◆ **What the task asks**: Every record has to be written out exactly, with no line missing.
Top of Material provided
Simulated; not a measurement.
{"formula": "Ta3AlC", "space_group": "Cmcm", "property": "orbital make-up of the electronic states", "method": {"name": "r²SCAN, with Löwdin's projections of the states", "program": "our DFT code", "known_error": "In our tests on 61 crystals, our DFT code and VASP agreed within 0.05 eV on a centre and 1 point on a share nine times in ten, but another choice of orbitals often changes a share by 10 to 60% of itself, and typically moves a centre by 0.1 eV, or by 0.3 for an early metal's d and 0.7 for a metal's p."}, "notes": ["Our DFT code projects the states on free atoms' orbitals, made orthogonal by Löwdin's method, and our own script averages over energy, so counts and shares are approximate.", "A shell's centre is the mean energy of the middle 80% of its filled states, over all its element's atoms, and its marks are the means around their 10% and 90% points. Its count includes its share of the bonds, so a formally empty shell has one too.", "Energies are from the Fermi level, and states are counted down to −17 eV. A shell may have gaps between its marks, so its centre is a mean and needn't be a level. Weight in a distant band can pull a mark far out, and the centre too.", "Densities of states are of both spins, and are converged to about 5%, except beside narrow peaks and in dips. Those at the Fermi level are averaged over about 0.1 eV, so beside a steep edge they take in its tail.", "The rest of the states lies in shells that aren't named, such as most elements' outer s, or in no orbital, as between the atoms. Most metals' empty p shells aren't projected on, so their neighbours' counts and shares take in part of that weight.", "These states are calculated without spin–orbit coupling, which would split Ta 5d."], "values": {"filled_shells": {"Ta 5d": {"electrons_per_atom": 4.0, "centre_eV": -2.9, "lower_mark_eV": -6.8, "upper_mark_eV": -0.7}, "Al 3p": {"electrons_per_atom": 2.4, "centre_eV": -3.2, "lower_mark_eV": -6.6, "upper_mark_eV": -1.3}, "C 2p": {"electrons_per_atom": 3.3, "centre_eV": -4.83, "lower_mark_eV": -6.7, "upper_mark_eV": -2.8}}, "states_at_the_fermi_level_per_eV_per_atom": 0.34, "mean_states_per_eV_per_atom_in_ranges_from_the_fermi_level": {"−1.5 to 0 eV": 0.48, "−0.3 to 0 eV": 0.39, "0 to 0.3 eV": 0.31, "0 to 1.5 eV": 0.47}, "shares_at_the_fermi_level_percent": {"Ta 5d": 84, "Al 3p": 7, "C 2p": 4, "the rest": 6}, "states_at_the_fermi_level_per_eV_per_atom_of_its_element": {"Ta 5d": 0.48, "Al 3p": 0.11, "C 2p": 0.064}}, "structure": {"cell": {"a": 3.166, "b": 10.97, "c": 8.508}, "sites": [["Ta", "4c", 0, 0.0437, 0.25], ["Ta", "8f", 0, 0.3668, 0.0439], ["Al", "4c", 0, 0.744, 0.25], ["C", "4a", 0, 0, 0]], "relaxed_in": "r²SCAN", "starting_structure": "a calculated one from the Alexandria database"}, "ground_state": {"method": "r²SCAN", "program": "our DFT code", "energy_above_hull_meV_per_atom": 34, "magnetic_order": "none"}, "notes_on_the_results": {"notes": ["Within 1.5 eV of the Fermi level the density of states, per eV and atom and averaged over about 0.1 eV, is highest (0.80) at −1.35 eV. Within 1.5 eV of the Fermi level it is lowest (0.30) at +0.20 eV."]}, "run_times": {"this_property": ["Our DFT code, r²SCAN single point with density of states (10 atoms, 576 k-points, 3,872-point k-mesh for the density of states): 22 s on 16 vCPUs (AMD EPYC)."]}}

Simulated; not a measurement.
{"formula": "La5NiGa2", "space_group": "Pbam", "property": "magnetic ground state among collinear orders", "method": {"name": "r²SCAN", "program": "dft", "known_error": "On metals of V to Ni other than oxides and halides in our tests, it told rightly whether a magnet has a net moment or is an antiferromagnet in 82 of 96, made strong magnets' net moments 14% too large on average, and gave moments to 13 of 22 that have no magnetic order. Its competing phases and elements may have used any of our builds. Put on one zero, their energies agreed within 0.13 meV per atom in nine of ten, but about one magnetic run in fifty ended in another state."}, "structure": {"cell": {"a": 7.858, "b": 12.279, "c": 4.815}, "sites": [["La", "2a", 0, 0, 0], ["La", "4g", 0.1366, 0.2979, 0], ["La", "4h", 0.1809, 0.5801, 0.5], ["Ni", "2c", 0, 0.5, 0], ["Ga", "4h", 0.0814, 0.8366, 0.5]], "relaxed_in": "r²SCAN", "starting_structure": "a calculated one from the Alexandria database"}, "values": {"magnetic_order": "none", "kind_of_order_is_decided_in_this_method": true, "net_moment_μB_per_formula_unit": 0.0}, "ground_state": {"method": "r²SCAN", "program": "dft", "energy_above_hull_meV_per_atom": 25}, "notes_on_the_results": {"notes": ["No lower state came from starting with parallel or opposed spins."]}}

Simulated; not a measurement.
{"formula": "Ca2MoN3", "space_group": "P-1", "property": "spin–orbit splittings at the band edges", "method": {"name": "r²SCAN with spin–orbit coupling", "program": "dft", "known_error": "In our tests on 11 semiconductors with no atom heavier than tellurium, r²SCAN's split-off energies were typically 5% under the measured ones (in Carrier and Wei, arXiv:cond-mat/0403409), while its gaps are usually too narrow, and its spin splittings have had only one test against measurement (Sakano et al., arXiv:1205.3005)."}, "notes": ["The bands, and so the gap, were made self-consistent with spin–orbit coupling, with no atom moved.", "The crystal has an inversion, which with time reversal keeps every level twofold, so no band's spins are split.", "Coordinates of k are in the reciprocal axes of the conventional cell.", "The remaining notes are on the crystal's structure and ground state.", "The gap in r²SCAN is typically 20 to 30% too narrow, by our tests."], "caution": "The crystal's structure or ground state is in some doubt; see the notes after the results.", "values": {"r²SCAN_gap_without_the_coupling_eV": 1.17, "r²SCAN_gap_with_the_coupling_eV": 1.17, "valence_top_at": "near k = (0, 0.52, 0.46)", "conduction_bottom_at": "near k = (0.09, −0.29, 0.21)", "valence_spin_splitting_meV": 0, "valence_spin_splitting_coefficient_α_eV_Å": 0, "conduction_spin_splitting_meV": 0, "conduction_spin_splitting_coefficient_α_eV_Å": 0}, "structure": {"cell": {"a": 5.768, "b": 5.921, "c": 6.493, "alpha": 72.14, "beta": 67.89, "gamma": 63.08}, "sites": [["Ca", "2i", 0.0857, 0.1948, 0.1894], ["Ca", "2i", 0.3467, 0.5578, 0.2895], ["Mo", "2i", 0.3452, 0.0625, 0.6983], ["N", "2i", 0.0759, 0.3751, 0.7604], ["N", "2i", 0.3121, 0.8823, 0.4941], ["N", "2i", 0.4267, 0.8179, 0.9359]], "relaxed_in": "r²SCAN", "starting_structure": "a guess, made by putting other elements into another crystal's structure, and relaxing or resizing it with learned potentials"}, "ground_state": {"method": "r²SCAN", "program": "dft", "energy_above_hull_meV_per_atom": 68, "magnetic_order": "none"}, "notes_on_the_results": {"notes": ["Without the coupling, neither edge is a threefold level that lies clear of the other bands, so no split-off energy is given.", "The remaining notes are on the crystal's structure and ground state.", "Learned potentials relaxed some other structures of this formula and put them higher, and DFT didn't calculate them, so one may still be lower."]}, "run_times": {"this_property": ["r²SCAN+SOC single point with band energies (12 atoms, 60 k-points, with a search for the band edges over many further k-points): 18 s on 16 vCPUs (AMD EPYC)."]}}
Bottom of Material provided
◆ **Solution to this task**:
Simulated; not a measurement.
{"formula": "Ta3AlC", "space_group": "Cmcm", "property": "orbital make-up of the electronic states", "method": {"name": "r²SCAN, with Löwdin's projections of the states", "program": "our DFT code", "known_error": "In our tests on 61 crystals, our DFT code and VASP agreed within 0.05 eV on a centre and 1 point on a share nine times in ten, but another choice of orbitals often changes a share by 10 to 60% of itself, and typically moves a centre by 0.1 eV, or by 0.3 for an early metal's d and 0.7 for a metal's p."}, "notes": ["Our DFT code projects the states on free atoms' orbitals, made orthogonal by Löwdin's method, and our own script averages over energy, so counts and shares are approximate.", "A shell's centre is the mean energy of the middle 80% of its filled states, over all its element's atoms, and its marks are the means around their 10% and 90% points. Its count includes its share of the bonds, so a formally empty shell has one too.", "Energies are from the Fermi level, and states are counted down to −17 eV. A shell may have gaps between its marks, so its centre is a mean and needn't be a level. Weight in a distant band can pull a mark far out, and the centre too.", "Densities of states are of both spins, and are converged to about 5%, except beside narrow peaks and in dips. Those at the Fermi level are averaged over about 0.1 eV, so beside a steep edge they take in its tail.", "The rest of the states lies in shells that aren't named, such as most elements' outer s, or in no orbital, as between the atoms. Most metals' empty p shells aren't projected on, so their neighbours' counts and shares take in part of that weight.", "These states are calculated without spin–orbit coupling, which would split Ta 5d."], "values": {"filled_shells": {"Ta 5d": {"electrons_per_atom": 4.0, "centre_eV": -2.9, "lower_mark_eV": -6.8, "upper_mark_eV": -0.7}, "Al 3p": {"electrons_per_atom": 2.4, "centre_eV": -3.2, "lower_mark_eV": -6.6, "upper_mark_eV": -1.3}, "C 2p": {"electrons_per_atom": 3.3, "centre_eV": -4.83, "lower_mark_eV": -6.7, "upper_mark_eV": -2.8}}, "states_at_the_fermi_level_per_eV_per_atom": 0.34, "mean_states_per_eV_per_atom_in_ranges_from_the_fermi_level": {"−1.5 to 0 eV": 0.48, "−0.3 to 0 eV": 0.39, "0 to 0.3 eV": 0.31, "0 to 1.5 eV": 0.47}, "shares_at_the_fermi_level_percent": {"Ta 5d": 84, "Al 3p": 7, "C 2p": 4, "the rest": 6}, "states_at_the_fermi_level_per_eV_per_atom_of_its_element": {"Ta 5d": 0.48, "Al 3p": 0.11, "C 2p": 0.064}}, "structure": {"cell": {"a": 3.166, "b": 10.97, "c": 8.508}, "sites": [["Ta", "4c", 0, 0.0437, 0.25], ["Ta", "8f", 0, 0.3668, 0.0439], ["Al", "4c", 0, 0.744, 0.25], ["C", "4a", 0, 0, 0]], "relaxed_in": "r²SCAN", "starting_structure": "a calculated one from the Alexandria database"}, "ground_state": {"method": "r²SCAN", "program": "our DFT code", "energy_above_hull_meV_per_atom": 34, "magnetic_order": "none"}, "notes_on_the_results": {"notes": ["Within 1.5 eV of the Fermi level the density of states, per eV and atom and averaged over about 0.1 eV, is highest (0.80) at −1.35 eV. Within 1.5 eV of the Fermi level it is lowest (0.30) at +0.20 eV."]}, "run_times": {"this_property": ["Our DFT code, r²SCAN single point with density of states (10 atoms, 576 k-points, 3,872-point k-mesh for the density of states): 22 s on 16 vCPUs (AMD EPYC)."]}}

Simulated; not a measurement.
{"formula": "La5NiGa2", "space_group": "Pbam", "property": "magnetic ground state among collinear orders", "method": {"name": "r²SCAN", "program": "dft", "known_error": "On metals of V to Ni other than oxides and halides in our tests, it told rightly whether a magnet has a net moment or is an antiferromagnet in 82 of 96, made strong magnets' net moments 14% too large on average, and gave moments to 13 of 22 that have no magnetic order. Its competing phases and elements may have used any of our builds. Put on one zero, their energies agreed within 0.13 meV per atom in nine of ten, but about one magnetic run in fifty ended in another state."}, "structure": {"cell": {"a": 7.858, "b": 12.279, "c": 4.815}, "sites": [["La", "2a", 0, 0, 0], ["La", "4g", 0.1366, 0.2979, 0], ["La", "4h", 0.1809, 0.5801, 0.5], ["Ni", "2c", 0, 0.5, 0], ["Ga", "4h", 0.0814, 0.8366, 0.5]], "relaxed_in": "r²SCAN", "starting_structure": "a calculated one from the Alexandria database"}, "values": {"magnetic_order": "none", "kind_of_order_is_decided_in_this_method": true, "net_moment_μB_per_formula_unit": 0.0}, "ground_state": {"method": "r²SCAN", "program": "dft", "energy_above_hull_meV_per_atom": 25}, "notes_on_the_results": {"notes": ["No lower state came from starting with parallel or opposed spins."]}}

Simulated; not a measurement.
{"formula": "Ca2MoN3", "space_group": "P-1", "property": "spin–orbit splittings at the band edges", "method": {"name": "r²SCAN with spin–orbit coupling", "program": "dft", "known_error": "In our tests on 11 semiconductors with no atom heavier than tellurium, r²SCAN's split-off energies were typically 5% under the measured ones (in Carrier and Wei, arXiv:cond-mat/0403409), while its gaps are usually too narrow, and its spin splittings have had only one test against measurement (Sakano et al., arXiv:1205.3005)."}, "notes": ["The bands, and so the gap, were made self-consistent with spin–orbit coupling, with no atom moved.", "The crystal has an inversion, which with time reversal keeps every level twofold, so no band's spins are split.", "Coordinates of k are in the reciprocal axes of the conventional cell.", "The remaining notes are on the crystal's structure and ground state.", "The gap in r²SCAN is typically 20 to 30% too narrow, by our tests."], "caution": "The crystal's structure or ground state is in some doubt; see the notes after the results.", "values": {"r²SCAN_gap_without_the_coupling_eV": 1.17, "r²SCAN_gap_with_the_coupling_eV": 1.17, "valence_top_at": "near k = (0, 0.52, 0.46)", "conduction_bottom_at": "near k = (0.09, −0.29, 0.21)", "valence_spin_splitting_meV": 0, "valence_spin_splitting_coefficient_α_eV_Å": 0, "conduction_spin_splitting_meV": 0, "conduction_spin_splitting_coefficient_α_eV_Å": 0}, "structure": {"cell": {"a": 5.768, "b": 5.921, "c": 6.493, "alpha": 72.14, "beta": 67.89, "gamma": 63.08}, "sites": [["Ca", "2i", 0.0857, 0.1948, 0.1894], ["Ca", "2i", 0.3467, 0.5578, 0.2895], ["Mo", "2i", 0.3452, 0.0625, 0.6983], ["N", "2i", 0.0759, 0.3751, 0.7604], ["N", "2i", 0.3121, 0.8823, 0.4941], ["N", "2i", 0.4267, 0.8179, 0.9359]], "relaxed_in": "r²SCAN", "starting_structure": "a guess, made by putting other elements into another crystal's structure, and relaxing or resizing it with learned potentials"}, "ground_state": {"method": "r²SCAN", "program": "dft", "energy_above_hull_meV_per_atom": 68, "magnetic_order": "none"}, "notes_on_the_results": {"notes": ["Without the coupling, neither edge is a threefold level that lies clear of the other bands, so no split-off energy is given.", "The remaining notes are on the crystal's structure and ground state.", "Learned potentials relaxed some other structures of this formula and put them higher, and DFT didn't calculate them, so one may still be lower."]}, "run_times": {"this_property": ["r²SCAN+SOC single point with band energies (12 atoms, 60 k-points, with a search for the band edges over many further k-points): 18 s on 16 vCPUs (AMD EPYC)."]}}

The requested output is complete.